Terms aggregation ignoring analyzers?


#1

Hello guys,

I'm trying to run a simple terms aggregation:

GET test3/_search
{
    "aggs" : {
        "agg_name" : {
            "terms" : { 
              "field" : "words"
            }
        }
    },
    "size" : 0
}

My goal is to get a simple doc_count for every word (token) within the field words. But I keep getting the raw value of the whole words field.

For example:
"words" : "This is a sentence"
I'm expecting to get separate tokens like ["this", "is", "a", "sentence"] and count the occurrences of each token. What I get is ["this is a sentence"] for every words field with the doc_count resulting 1.

I have tried using different analysers and tokenisers, but whichever combination I use, the result is the same, so I'm really confused at the moment, as it seems that tokenisers don't have any effects on the aggregation.

This is my latest (current) index mapping configuration:

{
    "order": 0,
    "index_patterns": [
        "words-data-*"
    ],
    "settings": {
        "index": {
            "max_result_window": "200000",
            "refresh_interval": "-1",
            "analysis": {
                "analyzer": {
                    "my_analyzer": {
                        "filter": [
                            "lowercase",
                            "trim",
                            "reverse"
                        ],
                        "type": "custom",
                        "tokenizer": "standard"
                    }
                }
            },
            "number_of_shards": "1",
            "number_of_replicas": "0"
        }
    },
    "mappings": {
        "keywords": {
            "_all": {
                "enabled": false
            },
            "properties": {
                "words": {
                    "ignore_above": 256,
                    "store": true,
                    "eager_global_ordinals": true,
                    "type": "keyword",
                    "fields": {
                        "reverse": {
                            "search_analyzer": "my_analyzer",
                            "analyzer": "my_analyzer",
                            "type": "text"
                        }
                    }
                }
            }
        }
    },
    "aliases": {}
}

I would be expecting lots of different tokens, but it looks like there are none. I want the results of a standard tokeniser for the words field when running aggregations.

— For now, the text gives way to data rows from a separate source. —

Calculations on RbIO3 [Pmn21] with DFT (r2SCAN) yield an energy of formation of -1.0 eV/atom.
Calculations on Ta4Co4Ir5 intermetallic [I4/m] with DFT (r2SCAN) yield an energy of formation of -0.4 eV/atom.
Calculations on K3Tm3ZrS8 (potassium thulium zirconium sulfide) [R-3m] with r2SCAN+rVV10 yield an energy of formation of -2.1 eV/atom.
With DFT (r2SCAN), we obtain for InTaSe2 [P-6m2] an energy of formation of -0.7 eV/atom.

DFT results

CaF2 (Fm-3m), on the r2SCAN structure | r2SCAN with independent particles and r2SCAN's gap | high-frequency dielectric constant ε∞: 2.24 [experimental value: electronic permittivity 2.04]
CrAs (Pnma) | rev-vdW-DF2 | μ_spin(Cr): 2.02 Bohr magnetons | μ_spin(As): 0.01 Bohr magnetons [experimental value: ordered moment 1.7 μB (MnP type, for Cr, double-helical magnetic order)]
Cs2AgVS4 (Fddd) | GGA-PBE | formation energy: -1.01 eV/atom
diamond (carbon), on the r2SCAN structure | CAM-B3LYP | calculated band gap Eg: 8.66 eV [experimental value: band gap 5.45 eV (diamond, 298 K)]
YAu3 (Pmmn) | revTPSS | formation energy: -0.69 eV/atom
Zr5Pb3 (P63/mcm) | GGA-PBEsol | a-axis lattice constant: 8.548 Å | unit-cell parameter c: 5.795 Å [experimental value: a = 8.529, c = 5.864 Å (D8_8)]
skutterudite cobalt triarsenide | r2SCAN0 | cell volume per atom: 16.9 Å³/atom [experimental value: volume 17.26 Å³/atom (diffraction)]
C14 TiCr2 (P63/mmc) | vdW-DF-cx | C33: 308 GPa | C44: 57.7 GPa | C66: 90.5 GPa
Rh2O3 (R-3c) | BLYP | calculated band gap Eg: 0.55 eV [experimental value: optical gap 1.22 eV (Rh2O3-I, corundum, indirect, weak transition near 830 nm, reflectance)]
chlorargyrite (silver chloride) | vdW-DF2 | cell volume per atom: 24.2 Å³/atom [experimental value: volume 21.33 Å³/atom (diffraction)]
GdNi (Cmcm) | revPBE+D3 | formation energy: -0.39 eV/atom [experimental value: formation enthalpy -60 kJ/mol (298 K, high temperature calorimetry)]
alpha-dysprosium | vdW-DF2 | B0: 41 GPa [experimental value: bulk modulus 38.4 GPa (298 K, isothermal)]
rock-salt indium monotelluride | revTPSS (remark: without LO-TO splitting) | top zone-centre optical mode: 88 1/cm
β-gallium oxide, on the r2SCAN+D4 structure | r²SCAN | high-frequency dielectric constant ε∞: 3.76 [experimental value: electronic permittivity 3.6 (β)]
LuCo3B2 (P6/mmm) | optB86b-vdW | a-axis lattice constant: 4.909 Å | unit-cell parameter c: 3.012 Å [experimental value: a = 4.959, c = 3.035 Å (diffraction)]
B19 TiPd (Pmma) | r2SCAN+D3 | a-axis lattice constant: 4.488 Å | cell length b: 2.801 Å | unit-cell parameter c: 4.840 Å [experimental value: a = 4.56 Å (powder, X-ray diffraction, on the paper's own axes)]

By the way, any other suggestions for the mapping?


(Zachary Tong) #2

This is your issue:

You've configured the "words" field as a keyword field, which means the text "this is a sentence" will be indexed as single token this is a sentence. You'll need to change the type to text so that you can assign it an analyzer. Then you'll see tokens like you expect in the Terms agg.


#3

Of all the things I've went through, this crossed my mind but didn't even bother trying it. Works like a charm now, thank you!


(Zachary Tong) #4

Happy to help! :slight_smile:


(system) #5

This topic was automatically closed 28 days after the last reply. New replies are no longer allowed.